Aligned to the Grade 3 maths curriculum. See the Common Core and Australian curriculum mappings.
Starter (do now)5 min
Warm up with a few quick unit conversions warm-ups on the board while the class settles, so every child starts thinking about the skill.
Teach it (I do)10 min
Converting length means writing the same distance in a different unit, such as changing metres to centimetres. In the metric system the length units mm, cm, m and km scale by powers of ten, so every conversion is a multiply or divide by 10, 100 or 1000. Knowing the size of each unit and which way to convert is the whole skill. Model the method clearly, thinking aloud:
- Anchor each unit to something real: a millimetre is about the thickness of a coin, a centimetre a fingernail's width, a metre a big stride, a kilometre a short walk.
- Learn the key relationships: 10 mm in a cm, 100 cm in a m, 1000 m in a km.
- Decide the direction: converting to a smaller unit multiplies (the number gets bigger), converting to a larger unit divides (the number gets smaller).
- Sense-check the size: 2 m written in centimetres should be a bigger number (200 cm), not a smaller one.
- Progress to comparing and ordering lengths given in mixed units by converting them to the same unit first.
Worked example
Work this through step by step on the board, then have the class talk you through a second one.
- Convert 250 cm to metres:
- 100 cm = 1 m
- a larger unit, so divide
- 250 / 100 = 2.5 m
Guided practice (we do)10 min
Do the first few questions of the practice worksheet together, one child explaining each step. Check for understanding before releasing the class to work alone.
Independent practice (you do)15 min
Students complete the practice worksheet independently while you circulate and support.
Misconceptions to watch
Circulate and look for these, they are the usual sticking points:
- Multiplying when you should divide, so the answer is the wrong size.
- Using the wrong relationship (100 cm in a metre, not 10).
- Moving the decimal point the wrong number of places.

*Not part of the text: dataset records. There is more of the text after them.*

{"compound": "ZrTc", "space_group": "Pm-3m", "method": "DFT (r2SCAN)", "incompressibility [GPa]": 183}
{"compound": "CePd2Al2", "space_group": "P4/nmm", "method": "DFT (r2SCAN)", "remark": "the magnetic order is undecided", "maximum on-site magnetic moment [μ_B]": 1.01, "magnetization [T]": 0.15, "magnitude of the spin polarization at the Fermi level [%]": 6, "lowest energy among non-FM spin configurations, referenced to FM [meV per magnetic atom]": 0.0}
{"compound": "Ba5Au2O8", "space_group": "I4/mmm", "method": "DFT (r2SCAN)", "magnetic moment [μB per atom]": 0.0}
{"compound": "In2AlSb3", "space_group": "I-4m2", "system": "anion: Sb", "method": "r2SCAN+rVV10", "ΔE_hydrolysis (to SbH3) [eV per H₂O]": -1.80}
{"compound": "Hg7Cd24GaSe32", "space_group": "P-43m", "method": "r2SCAN+rVV10", "theoretical energy band gap [eV]": 0.0}
{"compound": "C15b ZrNi5", "method": "DFT (r2SCAN)", "volume per atom [Å³ per atom]": 12}
{"compound": "TiNb2C3", "space_group": "P-3m1", "system": "(10-12) slab, slab: large", "method": "DFT (r2SCAN)", "ΔE_H* (r2SCAN) [eV]": 0.05}
{"compound": "HfGe2F8", "space_group": "C2/m", "method": "hybrid DFT (HSE06)", "theoretical energy band gap [eV]": 6.1}
{"compound": "BaRuGa3", "space_group": "Pm-3m", "method": "DFT-PBEsol", "magnetic moment [μB per atom]": 0.0}
{"compound": "K2NiF4-type dibarium stannate", "system": "gap: HSE06", "method": "the Bethe-Salpeter equation (on r2SCAN's bands)", "BSE binding energy of the lowest singlet exciton [eV]": 0.364, "first bright exciton energy above S1 [meV]": 0.000, "energy of the first non-dark singlet exciton relative to the lowest singlet [meV]": 0.000, "first bright exciton's total oscillator strength [per nm³]": 1.49, "oscillator strength of the first bright exciton along its strongest polarization direction [per nm³]": 2.2, "exciton singlet–triplet splitting [meV]": 88.4}
{"compound": "VMoAs2", "space_group": "Pmc21", "method": "DFT (r2SCAN)", "shear elastic modulus [GPa]": 93, "Young's modulus E [GPa]": 225}
{"compound": "CuAlO(AsO4)", "space_group": "P21/c", "method": "DFT (r2SCAN)", "maximum on-site magnetic moment [μ_B]": 0.70, "magnetization [T]": 0.00, "lowest energy among non-FM spin configurations, referenced to FM [meV per magnetic atom]": -21}
{"compound": "kesterite Ag2ZnSiSe4", "method": "hybrid DFT (HSE06)", "theoretical min. direct gap [eV]": 2.01, "theoretical band gap with SOC [eV]": 1.95}
{"compound": "Na2AgAs2", "space_group": "C2/m", "method": "DFT (r2SCAN)", "density [g/cm3]": 4.60, "formation energy ΔEcp relative to the most competing phases [meV per atom]": 30, "cohesive energy [eV per atom]": 2.54, "N(EF) [per eV per atom]": 0.29}
{"compound": "Cs10As2S8BrCl3", "space_group": "Cm", "system": "(001) slab", "method": "DFT (r2SCAN)", "surface energy [J/m2]": 0.2}
{"compound": "SrCoSi", "space_group": "P4/nmm", "method": "DFT (r2SCAN)", "formation energy per atom [eV per atom]": -0.4}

- Dropping the unit off the answer, so 250 becomes meaningless.
Plenary (review)5 min
Pull the class back together. Ask one child to explain unit conversions in their own words, pose a single check question everyone answers on a mini whiteboard, and name what you will build on next lesson.
Assessment
Use the independent worksheet as the evidence. A child who can complete it accurately and explain one answer has met the objective; anyone who cannot needs the easier level and a short reteach next session.